Lessons Learnt in Las Vegas

So, I'm in Vegas.  I'm not the gambling type, nor is Mrs Tyranny.  We played some slots, came out ahead, but really... gambling doesn't do it for us.  That, and we have no idea how most of the games work -- the intricacies, the hand gestures, what to say, etc.  We're genuinely clueless about gambling.  Intrigued, but clueless. We could have used an old salt for a guide to Vegas.

But we learnt something.  Vegas casinos have the most amazing smoke extractors. You can be standing right next to somebody who is smoking and not smell a thing. The smoke dissipates immediately. There is no haze in the air; there is no lingering smell of smoke -- the air quality of the casino floors is the exact same as anywhere else in the hotels where smoking isn't allowed.  Ditto for our room, which is a smoking room. It doesn't smell at all of smoke, and we've smoked plenty in this sin bin.

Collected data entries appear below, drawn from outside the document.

Relaxed structures from a DFT study of a Si dangling bond (backed by one Ge, one O and one Si) near the interface of HfO2/SiO2 on Si0.75Ge0.25(001) strained to Si

They can include metastable forms and reference structures, such as a clean host or a free molecule. Learned potentials proposed many of the starting structures, and made any amorphous part.

A reaction's end (Ge22H5Hf33O130Si100, charge +1), relaxed in HSE06:
290
Lattice="10.8885 0 0 0 10.8885 0 1.0626 -0.3853 38.1647" pbc="T T T"
O 2.836 2.762 0.125
Si 4.043 3.854 0.237
O 8.306 8.138 0.173
Si 9.474 9.266 0.213
Si 1.59 1.743 0.34
Si 1.995 7.061 0.295
Si 4.061 9.394 0.292
Si 7.201 6.981 0.413
Si 7.493 1.799 0.501
Si 9.127 3.565 0.507
Si 0.24 8.133 1.51
Si 8.509 0.048 1.642
Ge 2.82 0.056 1.56
Si 5.669 2.77 1.624
Si 3.064 5.507 1.641
Ge 5.577 8.178 1.64
Ge 0.055 2.748 1.776
Ge 8.293 5.386 1.751
Si 4.288 1.373 2.95
Ge 1.547 4.215 2.997
Si 9.804 6.787 2.969
Si 1.509 9.518 2.98
Ge 7.01 9.615 2.973
Si 6.902 4.088 3.147
Si 4.324 6.802 3.118
Si 9.754 1.287 3.184
Ge 8.392 8.157 4.347
Si 5.603 0.039 4.38
Ge 2.919 2.737 4.357
Si 8.334 2.709 4.43
Si 0.192 5.506 4.442
Si 2.902 8.198 4.373
Si 5.638 5.47 4.521
Si 0.247 10.838 4.476
Si 1.575 1.367 5.802
Si 6.964 1.365 5.757
Si 4.244 4.104 5.787
Si 9.72 4.092 5.778
Si 7.031 6.829 5.823
Si 1.558 6.855 5.759
Si 4.274 9.547 5.77
Si 9.729 9.516 5.776
Ge 8.343 -0.001 7.137
Ge 5.596 2.715 7.145
Si 2.954 0.045 7.161
Si 11.081 2.729 7.154
Ge 2.895 5.481 7.163
Si 8.397 5.468 7.166
Ge 11.057 8.148 7.172
Si 5.646 8.192 7.161
Si 9.723 1.369 8.522
Si 1.522 4.103 8.54
Ge 6.984 4.119 8.539
Si 4.311 6.819 8.543
Ge 1.557 9.576 8.542
Si 4.274 1.37 8.586
Si 9.71 6.791 8.592
Si 6.993 9.531 8.559
Si 5.672 0.024 9.924
Si 11.02 0.01 9.912
Ge 8.338 2.691 9.946
Si 2.924 2.799 9.891
Si 11.079 5.442 9.944
Si 5.621 5.468 9.947
Ge 2.953 8.178 9.948
Si 8.35 8.173 9.93
Si 1.542 1.403 11.135
Si 4.279 4.118 11.344
Si 9.688 4.106 11.28
Si 1.547 6.804 11.312
Si 6.977 6.833 11.288
Si 9.679 9.534 11.333
Si 4.364 9.558 11.284
Si 6.976 1.334 11.39
Ge 2.942 0.1 12.499
Ge 11.013 2.64 12.56
Si 5.617 2.726 12.735
Ge 8.302 5.436 12.701
Si 2.978 5.571 12.698
Ge 5.674 8.19 12.748
Si 11.102 8.191 12.66
Si 8.311 -0.053 12.772
Ge 1.621 4.052 13.888
Si 1.631 9.6 13.877
Si 4.269 1.32 14.061
Si 9.726 1.268 14.059
Si 9.686 6.937 14.068
Si 6.906 4.084 14.157
Si 4.23 6.932 14.196
Ge 7.015 9.523 14.352
Si 10.687 5.056 14.895
Si 0.515 0.16 15.304
Si 2.64 2.455 15.263
Si 8.572 2.857 15.285
Si 3.255 8.796 15.349
Si 5.048 10.431 15.398
Si 5.807 5.758 15.466
O 1.52 1.377 15.725
O 9.7 4.043 15.66
Si 8.204 7.847 15.667
O 7.057 6.724 15.885
H 2.182 5.794 16.398
O 3.073 3.258 16.59
O 8.114 2.13 16.658
O 11.173 10.245 16.71
H 5.288 -0.023 16.802
H 1.971 6.35 16.848
O 2.488 8.705 16.82
O 5.085 5.422 16.879
O 8.897 8.066 17.128
Si 1.278 9.385 17.689
O 6.446 3.546 17.989
O 10.127 5.903 18.03
Si 7.825 2.714 18.149
Si 2.585 3.358 18.136
O 1.057 3.943 18.192
Si 5.298 4.647 18.279
Si 9.82 7.471 18.342
O 11.241 8.238 18.343
O 9.2 3.5 18.544
O 2.678 1.891 18.763
O 3.809 4.217 18.784
Si 10.497 4.482 18.761
O 1.95 10.274 18.846
O 7.429 1.537 19.147
O 5.953 5.548 19.444
Si 2.059 0.754 19.716
O 9.056 7.668 19.771
O 0.559 1.269 20.064
O 6.654 10.079 20.125
O 10.673 4.732 20.325
Si 7.519 0.548 20.416
O 9.118 0.266 20.566
O 2.924 0.563 21.048
Si 6.382 5.181 20.97
Si 10.369 1.027 21.219
O 7.823 4.526 21.233
Si 9.215 7.966 21.37
Hf 5.995 8.801 21.467
O 5.274 4.158 21.592
O 6.378 6.658 21.653
O 10.38 8.932 21.72
O 7.076 1.195 21.812
O 3.247 5.755 21.825
O 10.02 2.415 22.049
Hf 9.713 4.46 21.984
O 4.149 8.224 22.01
O 9.327 6.566 22.23
O 7.868 8.55 22.167
O 2.858 3.14 22.336
O 1.558 7.698 22.304
Si 3.886 4.367 22.36
O 10.995 0.264 22.501
Si 3.02 7.188 22.523
O 5.407 10.259 22.744
Hf 3.142 1.031 22.967
O 11.279 4.798 23.294
Hf 0.693 9.226 23.278
O 2.584 9.949 23.443
Hf 7.579 6.635 23.482
Hf 6.578 0.843 23.706
O 4.897 1.943 23.746
O 1.571 1.812 23.869
O 3.837 4.605 24.009
O 6.47 5.014 23.979
Hf 10.427 1.535 24.123
O 8.854 4.857 24.089
O 8.4 1.98 24.166
O 3.354 7.216 24.194
O 5.882 7.614 24.188
Hf 1.84 3.825 24.335
Hf 4.438 9.192 24.293
O 11.457 7.822 24.808
Hf 10.421 6.026 24.885
O 8.726 7.434 24.937
O 10.638 10.604 24.897
Hf 5.041 5.92 25.147
O 6.211 10.151 25.063
O 3.704 0.333 25.213
Hf 7.495 3.607 25.174
O 11.002 3.065 25.416
O 1.375 5.481 25.604
O 6.575 1.674 25.698
Hf 4.539 2.19 25.881
O 2.71 2.999 26.045
O 5.582 4.008 26.082
Hf 2.151 7.312 26.167
O 3.705 8.771 26.184
O 6.695 6.264 26.482
O 3.75 6.025 26.662
O 8.603 9.76 26.681
O 9.787 5.99 26.76
Hf 6.819 -0.256 26.928
Hf 8.299 7.574 26.942
O 1.453 0.767 27.014
O 1.276 9.113 27.028
Hf 10.522 10.42 26.951
O 7.983 3.749 27.067
Hf 3.012 10.464 27.071
O 9.926 1.451 27.198
Hf 0.933 2.704 27.321
O 4.689 0.881 27.504
O 6.506 8.807 27.725
Hf 6.509 4.912 28.055
O 1.935 6.89 28.22
O 9.973 7.925 28.177
O 7.259 1.13 28.348
O 10.384 3.907 28.359
Hf 8.87 2.491 28.54
O 2.242 3.773 28.476
O 4.909 3.662 28.612
Hf 3.373 5.46 28.647
O 8.023 6.168 28.7
Hf 9.955 5.85 28.905
O 5.214 6.383 29.003
O 2.767 9.709 29.028
O 10.619 10.319 29.029
Hf 0.829 8.502 29.135
Hf 5.595 1.873 29.365
O 0.919 1.859 29.516
O 7.296 3.459 29.568
Hf 5.768 8.32 29.554
O 5.401 10.469 29.804
O 3.73 1.498 30.058
O 11.062 6.929 30.271
O 9.265 1.862 30.427
Hf 2.354 2.96 30.361
O 2.893 5.095 30.531
O 7.378 8.203 30.539
Hf 10.891 0.476 30.742
Hf 3.606 10.355 30.679
O 9.542 4.638 30.915
O 0.904 9.349 31.042
O 4.41 8.471 31.056
O 5.855 2.485 31.405
Hf 7.928 3.231 31.558
O 1.945 0.838 31.761
O 1.064 3.678 31.822
Si 10.584 4.485 32.127
Si 7.715 8.399 32.104
O 3.511 3.379 32.219
O 7.075 4.911 32.25
Hf 11.161 7.855 32.3
O 9.88 0.086 32.436
O 2.399 7.205 32.422
O 9.173 7.838 32.364
O 7.466 9.943 32.483
Hf 2.518 5.179 32.614
Si 4.829 2.59 32.673
O 7.818 1.699 32.797
O 11.243 5.802 32.773
O 6.509 7.581 32.92
O 3.216 9.832 32.859
O 4.25 1.113 33.045
Si 8.413 0.238 33.086
Si 2.744 0.465 33.149
O 4.733 5.944 33.105
Hf 4.058 7.944 33.122
O 9.778 3.575 33.238
Si 6.38 5.932 33.253
O 5.425 3.301 34.014
O 11.19 8.698 34.1
O 1.921 0.773 34.467
O 2.44 5.189 34.577
O 8.267 0.054 34.71
O 7.187 5.834 34.669
Si 9.985 3.418 34.894
O 3.422 7.598 34.981
O 11.509 2.87 35.248
O 8.8 2.484 35.433
O 9.629 4.89 35.444
O 9.266 7.445 35.421
O 3.486 2.514 35.508
Si 5.109 2.773 35.537
Si 10.761 8.118 35.53
Si 1.954 1.94 35.597
Si 8.487 6.043 35.626
Si 2.446 6.437 35.597
Si 7.808 1.225 35.716
O 6.198 1.553 35.669
O 11.832 6.968 35.897
O 5.438 3.757 36.801
O 10.809 9.186 36.788
O 1.862 1.244 37.059
O 2.851 5.863 37.07
O 7.869 5.975 37.128
O 8.111 0.766 37.228
H 5.779 9.586 37.257
H 10.689 3.62 37.359
O 4.002 7.921 37.994

Relaxed structures from a DFT study of an adlayer of atomic Si on Pt(111)

They can include metastable forms and reference structures, such as a clean host or a free molecule. Learned potentials proposed many of the starting structures, and made any amorphous part.

A slab (Pt76Si7), relaxed in rev-vdW-DF2 with the first 38 atoms held:
83
Lattice="12.1874 0 0 -6.0937 10.5546 0 0 0 22.5" pbc="T T F"
Pt 0 0 6
Pt 4.811 0.555 6
Pt 9.622 1.111 6
Pt 2.245 1.667 6
Pt 7.056 2.222 6
Pt -0.321 2.777 6
Pt 4.49 3.333 6
Pt 9.301 3.889 6
Pt 1.924 4.444 6
Pt 6.735 5 6
Pt -0.641 5.555 6
Pt 4.169 6.111 6
Pt -3.207 6.666 6
Pt 1.604 7.222 6
Pt 6.414 7.777 6
Pt -0.962 8.333 6
Pt 3.849 8.888 6
Pt -3.528 9.444 6
Pt 1.283 9.999 6
Pt 3.207 0.37 8.283
Pt 8.018 0.926 8.283
Pt 0.641 1.481 8.283
Pt 5.452 2.037 8.283
Pt 10.263 2.592 8.283
Pt 2.886 3.148 8.283
Pt 7.697 3.703 8.283
Pt 0.321 4.259 8.283
Pt 5.132 4.814 8.283
Pt -2.245 5.37 8.283
Pt 2.566 5.925 8.283
Pt 7.377 6.481 8.283
Pt 0 7.036 8.283
Pt 4.811 7.592 8.283
Pt -2.566 8.147 8.283
Pt 2.245 8.703 8.283
Pt -5.132 9.258 8.283
Pt -0.321 9.814 8.283
Pt 4.49 10.369 8.283
Pt 5.452 9.068 10.541
Pt 2.887 10.177 10.547
Pt 1.603 0.182 10.572
Pt 6.412 0.734 10.569
Pt 11.23 1.292 10.592
Pt 3.843 1.848 10.553
Pt 8.656 2.401 10.556
Pt 1.271 2.956 10.577
Pt 6.09 3.52 10.566
Pt -1.284 4.061 10.568
Pt 3.526 4.627 10.569
Pt 8.329 5.178 10.587
Pt 0.96 5.728 10.568
Pt 5.775 6.287 10.582
Pt -1.611 6.843 10.552
Pt 3.201 7.402 10.573
Pt -4.174 7.954 10.572
Pt 0.636 8.506 10.556
Pt -1.929 9.623 10.551
Pt 4.808 0.584 12.91
Pt 9.615 1.133 12.907
Pt 2.258 1.674 12.927
Pt 7.077 2.179 12.906
Pt 4.433 3.307 12.911
Pt 9.262 3.866 12.903
Pt 1.921 4.437 12.934
Pt -0.644 5.593 12.911
Pt 4.164 6.115 12.934
Pt -3.189 6.667 12.926
Pt 1.582 7.234 12.941
Pt 6.379 7.795 12.93
Pt -0.942 8.293 12.91
Pt 3.883 8.865 12.91
Pt -3.553 9.434 12.926
Pt 1.237 9.968 12.904
Pt 6.084 10.506 12.93
Pt -0.313 2.769 13.032
Pt 6.714 5.002 13.033
Si 6.008 3.331 14.62
Si -1.398 4.215 14.624
Si 2.556 5.928 14.625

It makes you wonder why this couldn't be replicated anywhere in Britain. Well, I don't wonder. I know why this hasn't happened in Britain.  It's because the anti-smokers don't want you to smoke anywhere. The anti-smokers hate smokers first and foremost -- it's never been about the health of non-smokers, because if it were, then Vegas would stand out as a prime example of smoke reduction. The technology to simply eradicate all smoke from the air clearly exists, evidently. And yet in England, Scotland and Wales, businesses owners are not allowed to have extractors nor allowed to let their customers smoke (legally) because Public Health said so, convinced our idiot politicians that people were dying from second-hand smoke. Which isn't true and never was true.  So Britons cannot smoke indoors, because the New Inquisition that is Public Health is trying to denormalise smokers.

But smoking is alive and well in Vegas. Because you can -- even the drunk muppets who don't normally smoke are smoking. And casinos have a special exemption from the anti-smoker laws here in Nevada that allow you to smoke on the casino floors -- but not in the restaurants directly adjacent to the casino.  Indeed, we ate at a restaurant that was attached to the casino and couldn't smoke at our table, but if we stood up and moved five feet away, we could smoke freely.  How absurd is that?

And that's another lesson learnt.  Everything anti-smoking / anti-smoker is utterly absurd.  We were only a few feet from the restaurant's boundaries and we could smoke. But if we sat down at the table, we couldn't. Madness.

So, that's Vegas for you.  Madness on top of madness.  We also learnt that Vegas is all about "bling" and "ass" and there is an abundance of both here.  It's a visual feast, at the very least.

Also, it's really fucking hot here, and one needs to drink plenty of water. It's been just under 100F (37C) every day we've been here. We were cold and shivering on the day we left England....

Changing the subject ... I've been looking over my blog stats, and I see that the What We Are Fighting For series of posts aren't particularly popular. I don't know why this is -- and I admit to being enormously disappointed for several reasons. But you live and learn, and you can't know what works and what doesn't unless you try. Your disdain of  history being compared to present-day aside, the posts will continue nevertheless whilst I'm on holiday -- because even though it seems you don't like them, it took me days to make them and the bonus comics, the latter I love to bits. So all 17 posts are going to be published anyway, because I think they're enormously important*, and because I'm stubborn like that, and because this is my blog.

*(I believe there is a great deal to be learnt from reading how Britain once fought against socialism. Maybe you don't, but that would be an error, in my opinion.)